Sen. Byrd’s Racist ‘Skeletons’

As I noted in Carnacki’s diary, I can’t stand Robert Byrd.  And it drives me nuts that so many progressives, especially young ones, seem to idolise him.  Yup, he was solidly against the Iraq war, for whatever that’s worth.  So were Pat Buchanan and Robert Novak–are they progressive heroes too?

See below the fold for the skinny on this despicable man.
The following is excerpted from a 2002 WaPo column by Colbert I. King, who doesn’t pull punches on Democrats to be sure, but who is also no Republican.  All emphases mine.

On the business about Byrd’s brief Klan membership, Mr. Jackson again quoted the story: “The fact is that he was a Kleagle, or organizer, for the Klan during World War II and wrote as late as 1946 to Dr. Samuel Green of Atlanta, Imperial Grand Wizard of the Klan, recommending a friend as a Kleagle and urging promotion of the Klan throughout the nation.”

Mr. Jackson said the story also reported that in 1946, Byrd wrote to Imperial Wizard Green: “The Klan is needed today as never before and I am anxious to see its rebirth here in West Virginia.”
[…]
Byrd knew what he was doing, said Mr. Jackson. In 1945, a year earlier, Byrd wrote to Mississippi’s virulent segregationist Sen. Theodore Bilbo that he would never serve in an integrated Army. “Rather I should die a thousand times, and see Old Glory trampled in the dirt never to rise again, than to see this beloved land of ours become degraded by race mongrels, a throwback to the blackest specimen from the wilds,” Byrd wrote. Confronted with the letter in 1999, Byrd said he didn’t recall writing it, but he said, “I will not dispute the quote, though I consider it deplorable.”

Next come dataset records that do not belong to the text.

Calculated properties

Compound & Space group & System & Theory & Result \\
\hline
TaZrC$_{2}$(1 0 1) surface & P4/nmm, tetragonal & 9.1 Å thick layer & HLE17 & DOS within ~0.2 eV of E$_{F}$ 0.270 states/eV per atom \\
Zn$_{2}$Ni$_{3}$La & - & (110)-oriented slab, film thickness ~12 Å, plane indexed on the ordered lattice & PBEsol & DOS within ~0.2 eV of E$_{F}$ 0.671 states/eV per atom \\
Mn3Ga4 & R-3m & (10-11) surface, 10.6 Å film & r²SCAN & DOS within ~0.2 eV of E$_{F}$ 0.486 states/eV per atom; spin polarisation near the Fermi level -25.73 %; maximum spin magnetic moment on a single atom 4.001 μ_B \\
Al$_{5}$CuCo$_{2}$Ru$_{2}$(1 1 0) surface & P4/mmm, tetragonal & 6.3 Å thick layer & HSE06 & DOS within ~0.2 eV of E$_{F}$ 0.311 states/eV per atom \\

Simulation summary

| Compound | Symmetry | Case | Functional | Remark | Result | lab value |
|---|---|---|---|---|---|---|
| (210) CuAu-type InGaP2 surface | - | - | DFT (r2SCAN) | - | E_surf 0.92 J/m² | - |
| Sc8O | P-3m1, No. 164 | - | DFT (r2SCAN) | - | r2SCAN full-QHA average linear CTE at 300 K 11.6 ppm/°C; proportion of the positive part of the thermal expansion coefficient α at 300 K cancelled by phonons with Grüneisen parameter γ < 0, from the r2SCAN functional 0.00 % | - |
| GeSi4 | Pnma, No. 62 | - | HSE06+D3 | - | average volume per atom 20.0 A^3/atom | - |
| MnGe5Te6Se | R3m, No. 160 | - | DFT (r2SCAN) | the magnetic order is undecided | energy of the lowest non-ferromagnetic order relative to the ferromagnetic state -1 meV per magnetic atom | - |
| Sc3Mg10N2 | R-3m, No. 166 | - | DFT (r2SCAN) | - | shear modulus G 32 GPa; Young modulus 82 GPa | - |
| V2CrMnSi | R3m, No. 160 | - | DFT (r2SCAN) | - | formation energy from the elements -0.39 eV atom⁻¹ | - |
| HfTaAs2 | P-6m2, No. 187 | - | r²SCAN, with independent particles | - | k (film, λ = 193 nm) 2.56; film refractive index at 193 nm 2.26; absorber thickness for OD = 3 at λ = 193 nm 40 nm | - |
| Li6La3Bi3Te4O24 | I4_132, No. 214 | - | DFT (r2SCAN) | - | bulk elastic modulus 115 GPa | - |
| Al3Si10P3 | Pmm2, No. 25 | - | r²SCAN+rVV10 | - | shear modulus G 60 GPa; Young modulus 149 GPa | - |
| KCoO2 | P4/nmm, No. 129 | - | r²SCAN+U+rVV10 | the magnetic order is undecided | largest atom-resolved magnetic moment 2.68 Bohr magnetons; saturation magnetisation μ_0M_s 0.00 T | - |
| MgAuAl | P4/nmm | (111) surface | DFT (r2SCAN) | - | E_surf 0.78 J/m² | - |
| HfAl3C3 | P6_3/mmc, No. 194 | - | DFT (r2SCAN) | - | difference in reflectivity between polarization directions at a wavelength of 633 nm 31 points; imaginary part of the interband dielectric function averaged over 800–2500 nm 0.1; mean absorption cross section per unit volume of a small sphere in water at wavelengths from 700 to 1350 nm 20.3 μm² per μm³; mean absorption cross section per unit volume of a small sphere in water at wavelengths from 400 to 700 nm 7.1 μm² per μm³ | - |
| K2ThCl6 | Cmcm, No. 63 | spin polarization neglected | r²SCAN+rVV10 | - | formation energy from the elements -2.50 eV atom⁻¹ | - |
| CaCo2Sb2O8 | Cmce, No. 64 | - | r²SCAN+U | - | formation energy from the elements -1.70 eV atom⁻¹ | - |
| Ba16InGa7Nb8O48 | Fm-3m | - | DFT (r2SCAN) | - | shear modulus G 91 GPa; Young modulus 232 GPa | - |
| NaAlGeO4 | Pnma | - | hybrid DFT (HSE06) | - | average volume per atom 9.4 A^3/atom | - |
| (11-20) GaAl3As4 surface | P6_3mc, No. 186 | - | r²SCAN+rVV10 | - | E_surf 0.92 J/m² | - |
| Na4Li2GeSbS2 | I4/mmm, No. 139 | - | DFT (r2SCAN) | - | average volume per atom 20.7 A^3/atom | - |
| RuRhAl4 | P4/mmm, No. 123 | - | DFT (r2SCAN) | - | bulk elastic modulus 177 GPa | - |
| AgCdTiNbO6 | R3, No. 146 | - | HSE06, of the electrons alone, at long wavelengths | - | optical anisotropy Δn 0.133; refractive index (RI) 2.289 | - |
| Sr2BeAl | R3m, No. 160 | - | r²SCAN+rVV10 | - | crystal density 2.63 g/cc; E_hull (compound itself excluded from the hull) 161 meV/atom; cohesive energy per atom 2.87 eV atom⁻¹; density of states at the Fermi level 0.60 per eV per atom | - |
| Y3ScO6 | R-3, No. 148 | - | DFT (r2SCAN) | - | formation energy from the elements -3.87 eV atom⁻¹ | - |
| PtGeS | Pca2_1, No. 29 | - | r²SCAN+rVV10 | - | average volume per atom 16.9 A^3/atom | - |
| AsP | P3m1, No. 156 | - | hybrid DFT (HSE06) | - | calculated band gap 0.29 eV | AsP (alloy, Cmce): band gap 0.23 eV (FTIR absorption) |
| Li2V2SeS3 | Pmc2_1, No. 26 | - | r²SCAN+rVV10 | - | largest atom-resolved magnetic moment 1.27 Bohr magnetons; saturation magnetisation μ_0M_s 0.00 T | - |
| YWB4 | P6/mmm | - | DFT (r2SCAN) | - | shear modulus G 209 GPa; Young modulus 487 GPa | - |
| Rb2BrCl5 | R-3m | - | hybrid DFT (HSE06) | - | calculated band gap 3.55 eV | - |
| 2H-WS2 | P63/mmc | temperature: 300 | r²SCAN+rVV10 | - | largest eigenvalue of κ_lat (r2SCAN, phonon BTE, T = 300 K) 201.76 W/(m·K); κL (avg., isotopically pure, 300 K, r2SCAN-BTE) 185.79 W/(m·K); relative weight of four-phonon processes in the scattering of heat-conducting phonons at 300 K (r2SCAN Boltzmann transport) 4.4 %; MFP below which phonons contribute 50% of κ_lat at 300 K (r²SCAN, BTE) 371.0 nm; BTE-calculated LTC along the a axis at 300 K using r2SCAN 201.76 W/(m·K); lattice thermal conductivity along the b axis at 300 K (BTE, r2SCAN) 201.76 W/(m·K) | thermal conductivity 124 W/(m K) (in the basal plane, 295 K) |
| Bi4Sc2In6Ga4O21 | Cm | - | DFT (r2SCAN) | - | plasma energy (minimum over polarisation directions) 0.14 eV; ωp,mid/ωp,max (principal values) 0.99; fraction of incident solar radiation absorbed by a flat surface 57 %; luminous transmittance in daylight (10 nm film) 78 %; −Re(ε)/Im(ε) at a wavelength of 633 nm 0.00; R(633 nm) 7 % | - |
| Sn5P12S5 | P2_1, No. 4 | - | r²SCAN+rVV10 | - | shear modulus G 16 GPa; Young modulus 41 GPa | - |
| CeFeCoNi3 | P-6m2, No. 187 | - | DFT (r2SCAN) | - | largest atom-resolved magnetic moment 2.84 Bohr magnetons; saturation magnetisation μ_0M_s 0.62 T; magnitude of the spin polarisation P at the Fermi energy 72 % | - |
| RuIr2ZnGa2Ge2 | Pnna | - | DFT (r2SCAN) | - | formation energy from the elements -0.37 eV atom⁻¹ | - |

Mr. Jackson, ever the historian, said that in 1946, the same year Kleagle Robert Byrd was writing to his imperial wizard, six blacks were lynched in America, including two black couples at the Moore’s Ford Bridge near Monroe, Ga., and a young black man who was burned alive with a blowtorch by a Louisiana mob. And a black Army veteran also had his eyes gouged out with the butt of a billy club by South Carolina police.

The resurgence of lynchings and violence against blacks in the South got so bad in ’46 that President Truman was spurred to order a special federal investigation. That same year, Byrd was elected to the West Virginia legislature. Four years later, he went to Congress, where he’s been ever since.

Wikipedia also talks about the Klan membership and the letter to Bilbo, and then adds more to the already damning evidence:

In 1964 he opposed the Civil Rights Act by setting the Senate record for filibuster, stalling it for 14 straight hours. He was against U.S. President Harry S. Truman’s integration of the military. He opposed the nomination of Thurgood Marshall to the United States Supreme Court in 1967-he wrote to FBI director J. Edgar Hoover, asking if there was information about Marshall’s ties to Communists. Byrd led the segregationist members of the Senate in opposition to Marshall’s nomination.
[…]
In 1968, Senator Byrd said: “Martin Luther King fled the scene. He took to his heels and disappeared, leaving it to others to cope with the destructive forces he had helped to unleash. And I hope that well-meaning negro leaders and individuals in the negro community in Washington will now take a new look at this man who gets other people into trouble and then takes off like a scared rabbit.”

I don’t care if Sen. Byrd “has changed” (though I am extremely sceptical that he has fundamentally changed, deep down).  I’m not saying he should be killed, or jailed; but what he has done is certainly enough to disqualify him from being an elected representative in good standing of the modern Democratic Party, much less a progressive hero!  And the “dirt” is not all from decades ago.  Just last year, he was one of only two Democratic senators (three, if you count Zell Miller, which I don’t) to vote for the anti-gay marriage amendment.  Wake up, people–this guy is a bigtime loser!  

And it’s not just ethics that should cause us to wash our hands of him.  As long as he is in the party, the GOP cannot be exposed as the inheritor (after 1968) of the Southern white racist voting bloc, without guys like Sean Hannity being able to blunt the attack by pointing to Byrd.  This makes him a political liability, even if you don’t share my enmity for him.